The Union Tribune in California. “San Diego County is on track to build fewer homes than it did last year, said permit records released this week. Residential building permits for all homes — condos, apartments and single-family homes — are down 18 percent in the first nine months of 2017 compared to the same time last year, said the Real Estate Research Council of Southern California. The only county with slower building was Orange County, which had a 21 percent reduction.”
“The slowdown is led by a drop in permits for multifamily construction, down by 2,209 permits, or 40 percent, compared to the same time last year. Real estate analyst Russ Valone, president of MarketPointe Realty Advisors, said fewer new builders are coming to town because of land costs. He also noted that some lenders are wary of new projects because rent increases for high-end apartments has slowed.”
“‘As those newer projects’ rents push into the mid-$2,000 a month range, we started to see a slowdown in the rate of increases,’ he said. ‘I think you may have some lenders looking at the slowed increases and starting to take a cautious view of the marketplace.’”
The Charlotte Observer in North Carolina. “The booming Charlotte apartment market has been dominated by gleaming new towers and thousands of units packed onto small sites next to the light rail over the past few years, but that could be about to change. Developers in Charlotte are increasingly turning to bigger, more spread-out sites in the suburbs. Charles Dalton, president of Real Data, said markets such as South End and uptown that have been flooded with apartments now have much higher vacancy rates, as landlords compete to fill thousands of new units.”
“‘If you’re a developer or lender, they’re looking at those numbers and saying why are we building in a place that has a 15 or 20 percent vacancy rate, when we could be building in the suburbs that have a 5 percent vacancy rate?’ said Dalton. The trend was on display recently in Charlotte, where developers have filed rezoning plans to build 1,000 new apartments in the last month. None of them are planned in urban locations.”
From WPSU in Pennsylvania. “The Metropolitan is one of the new high-end developments in State College. For Penn State students looking for new, well-appointed apartments close to campus, the buildings are a plus. But for families and renters looking for affordable places to live, the boom in student housing is a mixed bag. The high rises also mean a change in the feel and appearance in parts of town.”
“Jim May, director of the Centre Regional Planning Agency, said the inventory of housing in the area had not improved in a while. But, over the past few years it has.
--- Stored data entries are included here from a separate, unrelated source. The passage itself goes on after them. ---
First-principles data

SevenNet-0+D3(BJ) (machine-learned potential) predicts that magnesium metagermanate (MgGeO3) (R32) has a V/N of 9.8 A^3/atom. In experiments on MgGeO3 (C2/c), the volume is 10.88 Å³/atom (293 K, diffraction).
PET-OMAD-S+D3(BJ) (machine-learned potential) gives Ge2SiN4 (Cc) (+2.4% biaxial strain parallel to (001)) a V/N of 10.9 A^3/atom.
SevenNet-0 (machine-learned potential) predicts that ordered In0.25Ga0.75As (Pm) has a V/N of 25.2 A^3/atom.
PET-OMat-S (machine-learned potential) predicts that NaN3 (C2/m) (at 4.5 GPa) has a V/N of 12.7 A^3/atom.
PBEsol gives YGa4N5 (R-3m) a V/N of 10.4 A^3/atom.
PET-OMAD-S (machine-learned potential) predicts that TaNi2 (I4/mmm) (at 9 GPa) has a V/N of 12.3 A^3/atom. When TaNi2 (I4/mmm) at ambient pressure is measured, the volume is 13.23 Å³/atom (diffraction).
r²SCAN gives Co3Zn2O8 (P63mc) (+1% biaxial strain in the (0001) plane) a V/N of 9.9 A^3/atom.
PET-MAD-S 1.6 (machine-learned potential) gives ThCr2Si2-type BaRu2As2 (I4/mmm) (-2.25% biaxial strain in the (001) plane) a V/N of 21.0 A^3/atom.
PBEsol gives CsPbBrCl2 perovskite (P4/mmm) (-1% biaxial strain parallel to (100)) a V/N of 36.3 A^3/atom.
PET-OMAD-S (machine-learned potential) gives ScCu2 (I4/mmm) (at 5 GPa) a V/N of 13.9 A^3/atom.
PBE+U gives Co2NiBi6O18 (P321) a V/N of 13.1 A^3/atom.
PBE gives GeCO4 (Cc) a V/N of 12.6 A^3/atom.
CHGNet 0.3.0+D3(BJ) (machine-learned potential) predicts that WMoS2Se2 (R3m) (at 2 GPa) has a V/N of 18.0 A^3/atom.
PBEsol gives LaYCu2Sb4 (P4mm) a V/N of 23.0 A^3/atom.
PET-OMat-S (machine-learned potential) predicts that ordered W0.75Mo0.25 (R-3m) has a V/N of 16.1 A^3/atom.
PET-OMat-S (machine-learned potential) gives AlVC2 (P3m1) (-2% axial strain in the [0001] direction) a V/N of 10.6 A^3/atom.
PBE predicts that ordered Al0.5In0.5 (Imma) has a V/N of 22.3 A^3/atom.
r2SCAN+rVV10 predicts that ordered Mg0.75Zn0.25O (R-3m) has a V/N of 9.3 A^3/atom.
PET-OMat-S (machine-learned potential) predicts that ordered MnS0.5Se0.5 (P-6m2) (at 10 GPa) has a V/N of 14.4 A^3/atom.
PBEsol predicts that β-NaS (P63/mmc) (-3% biaxial strain in the (11-20) plane) has a V/N of 20.7 A^3/atom. When unstrained NaS (R-3m) is measured, the volume is 26.23 Å³/atom (diffraction).
PBEsol gives CrMoN2 (P-3m1) (+1% biaxial strain in the (0001) plane) a V/N of 9.0 A^3/atom.
MACE-MPA-0 (machine-learned potential) gives PbIn (I-4m2) a V/N of 30.8 A^3/atom.
SevenNet-l3i5 (machine-learned potential) predicts that cobalt monoboride (CoB) (Pnma) has a V/N of 7.8 A^3/atom. As measured, it has a volume of 7.86 Å³/atom (diffraction).
PBEsol gives RbNb4O5F (P4/mmm) a V/N of 13.2 A^3/atom.
PBE predicts that Al4P2AsSb (Cm) (-1.5% axial strain in the [010] direction) has a V/N of 23.5 A^3/atom.
CHGNet 0.3.0+D3(BJ) (machine-learned potential) gives AlBN2 (Pmc2_1) (+2% axial strain in the [100] direction) a V/N of 8.1 A^3/atom.
PET-OMat-S (machine-learned potential) gives L12 FeNi3 (Pm-3m) a V/N of 11.0 A^3/atom. Experimentally, FeNi3 (Pm-3m) has a volume of 11.14 Å³/atom (diffraction).
LDA predicts that hcp La (P63/mmc) has a V/N of 35.3 A^3/atom. Experimentally, La (Fm-3m) has a volume of 37.30 Å³/atom (diffraction).
PBE gives GaSb2P2As (P3m1) (remark: doubtful: it relaxed to a cell whose proportions differ from the given one's by over 8%) a V/N of 30.6 A^3/atom.
LDA gives ZrTiV2N4 (P2/m) (remark: doubtful) a V/N of 9.4 A^3/atom.
PBE+D3(BJ) gives Re4S5Se3 (Pm) a V/N of 18.3 A^3/atom.
PET-OMat-S (machine-learned potential) gives In3Al2BN6 (P31m) a V/N of 12.3 A^3/atom.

Between 2 and 3,000 new student units have been proposed or are under construction in the past few years. May said a lot of that comes from large national developers attracted to the area.”
“For one thing, the vacancy rate — the number of empty apartments in a building — is still very low. Nationally, that number is about 8 to 10 percent. With Penn State students nearby, the rate in State College is closer to 4 or 5 percent. Eventually, the housing market in the area might max out, May said, but, that hasn’t happened yet.”
“‘There will come a time when the last person in is the one that probably loses money, but I don’t see that happening for quite a while,’ May said.”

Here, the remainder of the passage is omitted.